Did you know that candy corn used to be called chicken feed? You probably shouldn’t feed it to your chickens, however, since 10% of it is crayon wax!

Now that it is Halloween, stores (and people) everywhere are stocking up on candy for the spookiest time of the year. Some of the popular treats for this holiday are Milky Way, Twix, Reese’s, Hershey’s, Jolly Ranchers, and more, but probably the most famous (or infamous) of them all is candy corn.

Candy corn just might be the most controversial Halloween candy. In my experience, people either love it or hate it—and I am firmly in the “no thanks, I’ll pass” category. However, many eat this tri-color sweet by the handful; in 2019, The National Retail Federation estimated that 95% of holiday shoppers stocked up on this specific treat. Not to mention it’s consistently the most popular Halloween candy in multiple states. In this article, you will learn how candy corn came to be, discover cool candy corn facts, and learn about how candy corn is made.

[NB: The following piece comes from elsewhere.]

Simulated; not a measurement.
{"formula": "Hf3Te4S2", "space_group": "P3m1", "property": "Bader charges", "method": {"name": "r²SCAN+rVV10, with Bader's analysis of the density", "program": "our DFT code", "known_error": "In our tests on over 100 crystals, our DFT code's and VASP's mean charges of an element differed by 0.01 e in the median, and by about 0.3 e at most, in perchlorates, where our DFT code's match a calculation with all the electrons."}, "notes": ["Sites are numbered by element in the order of the structure's list, and are given only where an element's atoms differ by 0.05 e or more.", "A Bader charge is not an oxidation state: in a salt it's usually smaller, and in an alloy it also counts how the atoms share the space.", "Our own script averages the atoms' charges, and gives any maximum of the density on a bond between two like atoms of a non-metal or metalloid to those atoms.", "Electrons between the atoms, as in an electride, count as an atom's unless the density has a maximum there.", "The values leave out spin–orbit coupling."], "caution": "The crystal's structure or ground state is in some doubt; see the notes after the results.", "structure": {"cell": {"a": 3.85, "c": 19.556}, "sites": [["Hf", "1a", 0, 0, 0], ["Hf", "1a", 0, 0, 0.3198], ["Hf", "1a", 0, 0, 0.6764], ["Te", "1b", "1/3", "2/3", 0.2277], ["Te", "1b", "1/3", "2/3", 0.5818], ["Te", "1b", "1/3", "2/3", 0.9054], ["Te", "1c", "2/3", "1/3", 0.4117], ["S", "1c", "2/3", "1/3", 0.0646], ["S", "1c", "2/3", "1/3", 0.741]], "relaxed_in": "r²SCAN+rVV10", "starting_structure": "a calculated one, made by putting other elements into a structure from the Materials Project or the Crystallography Open Database and relaxing it with the learned potential PET-OMat"}, "values": {"mean_charges_e": {"Hf": 1.94, "Te": -0.86, "S": -1.18}, "charges_of_unlike_sites_e": {"Hf1": 2.03, "Hf2": 1.77, "Hf3": 2.02}, "mean_basin_volumes_Å3": {"Hf": 13.9, "Te": 37.5, "S": 29.6}}, "ground_state": {"method": "r²SCAN+rVV10", "program": "our DFT code", "energy_above_hull_meV_per_atom": 23, "magnetic_order": "none"}, "notes_on_the_results": {"notes": ["The remaining notes are on the crystal's structure and ground state.", "The crystal's relaxation moved far from the starting structure."]}, "run_times": {"this_property": ["Our DFT code, r²SCAN+rVV10 single point with Bader charges (9 atoms, 441 k-points): 26 s on 16 vCPUs (AMD EPYC)."]}}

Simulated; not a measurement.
{"formula": "Mn2O3F", "space_group": "Imma", "property": "magnetic ground state among collinear orders", "method": {"name": "r²SCAN+U (U = 1.7 eV on Mn)", "program": "dft", "known_error": "On oxides and halides with a U in our tests, it told rightly whether a magnet has a net moment or is an antiferromagnet in 158 of 184, missed measured ordered moments by 0.3 μB on average, and gave an order to 10 of 11 that really have none. Its competing phases and elements may have used any of our builds. Put on one zero, their energies agreed within 0.13 meV per atom in nine of ten, but about one magnetic run in fifty ended in another state."}, "notes": ["The moments are spins alone, and a site's is that within a sphere whose radius is about 0.4 of its atom's shortest bond.", "A label such as Mn1 counts that element's sites, in the structure's order.", "In our tests on oxides, the gap in r²SCAN with a U missed measured ones by 0.5 eV on average, and was about as often too wide as too narrow."], "caution": "Some of these results are doubtful; see the notes after them.", "structure": {"cell": {"a": 5.922, "b": 6.241, "c": 6.485}, "sites": [["Mn", "4c", 0.25, 0.25, 0.25], ["Mn", "4e", 0, 0.25, 0.7243], ["O", "4e", 0, 0.25, 0.4367], ["O", "8g", 0.25, 0.558, 0.25], ["F", "4e", 0, 0.25, 0.0233]], "relaxed_in": "r²SCAN+U (U = 1.7 eV on Mn)", "starting_structure": "a calculated one from the Materials Project"}, "values": {"magnetic_order": "ferromagnetic", "kind_of_order_is_decided_in_this_method": true, "net_moment_μB_per_formula_unit": 7.0, "magnetisation_T": 1.36, "site_moments_μB": {"Mn1": 3.35, "Mn2": 2.74, "O1": -0.05, "O2": -0.03, "F": 0.05}, "list_of_orders": [{"order": "parallel spins", "energy_meV_per_magnetic_atom": 0}, {"order": "spins opposed in none of the Mn1–Mn1 pairs at 2.96 Å, none of the Mn2–Mn2 pairs at 2.98 Å, half of the Mn1–Mn2 pairs at 3.46 Å and none at 3.72 Å", "energy_meV_per_magnetic_atom": 4.6}, {"order": "spins opposed in none of the Mn1–Mn1 pairs at 2.96 Å, none of the Mn2–Mn2 pairs at 2.98 Å, all of the Mn1–Mn2 pairs at 3.46 Å and none at 3.72 Å", "energy_meV_per_magnetic_atom": 8.1}, {"order": "spins opposed in all of the Mn1–Mn1 pairs at 2.96 Å, none of the Mn2–Mn2 pairs at 2.98 Å, half of the Mn1–Mn2 pairs at 3.46 Å and half at 3.72 Å", "energy_meV_per_magnetic_atom": 20}]}, "ground_state": {"method": "r²SCAN+U", "program": "dft", "energy_above_hull_meV_per_atom": 35}, "notes_on_the_results": {"notes": ["By their coarse meshes of k-points, the list's energies can be several meV off.", "This is the lowest state found from 12 collinear starts. The list's distances and energies, per Mn, are from rougher runs with fewer k-points, on the structure relaxed from parallel spins. With the two compared states relaxed and with the full k-points, the best other state of short period (spins opposed in none of the Mn1–Mn1 pairs at 2.96 Å, none of Mn2–Mn2 at 2.98 Å, all of Mn1–Mn2 at 3.46 Å and none at 3.72 Å) lies 5.6 meV per Mn higher. An order that turns over less often, as with two layers up and two down, or unevenly, as with one spin in four, lies closer to parallel spins, at +3.9 meV per Mn with the full k-points, but isn't counted as the best other state. The gap depends on the magnetic order: on the k-points of the final runs in r²SCAN+U, an order with opposed spins at +5.6 meV per Mn has a gap about 0.4 eV wider than the given order's. The list leaves out further states, from +10.5 up.", "The electrons with a U may settle in several states, and this is the lowest that a search found in this cell."]}}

What is candy corn, anyway? It was not originally a Halloween treat but later became a  traditional Halloween candy around the 1950s because of its festive, harvest-themed colors. Today, this little yellow, orange, and white treat is an icon among holiday candies and has a legacy that goes back more than a century. According to oral tradition, George Renninger, a candymaker at the Wunderle Candy Company in Philadelphia, invented the revolutionary tricolor candy in the 1880s. The Goelitz Confectionery Company brought the candy to the masses at the turn of the 20th century. The company, now called Jelly Belly Candy Co., has the longest history in the industry of making candy corn. Although the method has changed, the company still uses the original recipe. 

Fun fact: When the Goelitz Confectionery Company first produced candy corn, it was called “Chicken Feed.” The boxes were illustrated with a colorful rooster logo and a tagline that read: “Something worth crowing for.”

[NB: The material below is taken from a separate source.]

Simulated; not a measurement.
{"formula": "Rb2MgSn", "space_group": "Cmcm", "property": "refractive index and optical absorption", "method": {"name": "r²SCAN by independent particles, moved to HSE06's gap, without excitons, local fields, phonons or spin–orbit coupling", "program": "dft", "known_error": "In our tests on 54 crystals with direct gaps over 1.2 eV, it missed the refractive index measured below the gap by 3% on average, while Abbe numbers were about a quarter too high, and absorption near the edge was often only half the measured."}, "caution": "The crystal's structure or ground state is in some doubt; see the notes after the results.", "structure": {"cell": {"a": 11.533, "b": 8.977, "c": 6.695}, "sites": [["Rb", "8g", 0.1693, 0.3641, 0.25], ["Mg", "4a", 0, 0, 0], ["Sn", "4c", 0, 0.7519, 0.25]], "relaxed_in": "r²SCAN", "starting_structure": "a calculated one from the Open Quantum Materials Database"}, "values": {"refractive_index_at_long_wavelengths": 3.26, "electronic_permittivity": 10.6, "refractive_index_at_589_nm": 3.26, "refractive_index_at_589_nm_by_polarisation": {"along a": 2.17, "along b": 3.58, "along c": 3.86}, "birefringence_at_long_wavelengths": 0.615, "birefringence_at_589_nm": 1.685, "abbe_number": null, "onset_of_direct_absorption_at_1_per_μm_eV": 0.85, "onset_above_band_gap_eV": 0.41, "onset_of_direct_absorption_at_10_per_μm_eV": 1.49, "direct_absorption_at_589_nm_per_μm": 63, "efficiency_of_an_ideal_solar_cell_0.5_μm_thick_by_direct_absorption_percent": 9.1}, "ground_state": {"method": "r²SCAN", "program": "dft", "energy_above_hull_meV_per_atom": 0, "magnetic_order": "none"}, "notes_on_the_results": {"notes": ["Every transition is moved up by 0.06 eV, which makes the least direct gap 0.71 eV, as in HSE06. The band gap in HSE06 is 0.44 eV, and without phonons nothing is absorbed between the two.", "The transition across r²SCAN's least direct gap, at Γ, is forbidden or nearly so: its Kane energy 2|p|²/m is under 0.01 eV. The first transition at that point whose mean Kane energy is 1 eV or more lies 0.11 eV higher.", "Some polarisation reaches 1 per μm at 0.78 eV, and at 1.01 eV all of them do, a spread of 0.23 eV. By axis, it is first reached at 0.78 eV along a, 1.01 eV along b and 0.85 eV along c.", "Up to 8 eV, the mean ε₂, smoothed by 0.1 eV, has peaks of 21 at 1.9 eV, 7.1 at 3.2 eV and 7.5 at 3.9 eV.", "Light of 589 nm lies above the direct gap, so the index there is the real part of a complex one, which we haven't tested and which can change fast with the wavelength. The mean index doesn't rise from 656 nm to 486, where it is 4.05 and 1.60, so it has no Abbe number.", "Sunlight (AM1.5G) offers 66.8 mA/cm² above the band gap of 0.44 eV, of which a film 500 nm thick on a mirror, with no reflection at its front, absorbs 53.7 by direct transitions. With only the radiative loss of a perfect absorber with that gap, a film's efficiency would be 9.1%.", "The onsets share the error of HSE06's gap. In our tests on 27 semiconductors to which it gave under 1 eV, HSE06 missed the measured gap by 0.2 eV on average.", "The remaining notes are on the crystal's structure and ground state.", "In r²SCAN, a gap as narrow as this crystal's is often half the real one, or less."]}, "run_times": {"this_property": ["HSE06 single point with band energies (8 atoms, 54 k-points, bands at 6 k-points): 18 s on 16 vCPUs (AMD EPYC).", "r²SCAN single point with independent-particle optics (8 atoms, 90 k-points, 100 bands, k·p interpolation between the k-points): 53 s on 4 vCPUs (Intel Xeon).", "r²SCAN single point with independent-particle optics (8 atoms, 90 k-points, 1 k-point for the optics, 16 empty bands): 26 s on 4 vCPUs (Intel Xeon).", "Together these used 10 vCPU-minutes."]}}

Now, for how candy corn is made. It starts as a mixture of sugar, fondant (a kind of paste used for candy and cake decorating), corn syrup, vanilla flavor, and marshmallow cream. These are all melted into a liquid candy (called slurry), colored, and run through a cornstarch molding process to create each kernel. Wooden trays filled with cornstarch are imprinted with rows of candy corn molds, where the layers are individually deposited from bottom to top. The mixture cools in the tray, which seals the three layers together. The kernels are sifted from the trays and polished in large drum pans with edible wax and glaze to create their familiar shine. 

Some downsides to candy corn are that it is in the top 5 of the unhealthiest candies to eat, it’s made 10% of crayon wax, and it is shaped like the rotting teeth you’ll have from eating too much of it. On the brighter side, it has a long shelf life, it’s meant to represent unity and equality because all the colors have the same flavor, and even though it is a really sugary choice, sugar (in moderate amounts!) actually releases endogenous opioids. These are a class of molecules that are produced in the brain and circulate widely throughout all organ systems. They are responsible for that wonderful surge of pleasure you feel when you bite into a piece of candy. 

Great job, you’ve made it to the end of this article! If you’re still here reading this, you deserve a high five. Or at least a big bag of candy corn. In conclusion, for some this treat is representative of the fall season; there’s just no Halloween without it. For others, however, it belongs in the trash. No matter what kind of taste you have, try to have the best Halloween possible, and just stuff yourself with whatever candy you want and live your life. Lastly, don’t forget to celebrate National Candy Corn Day on October 30th!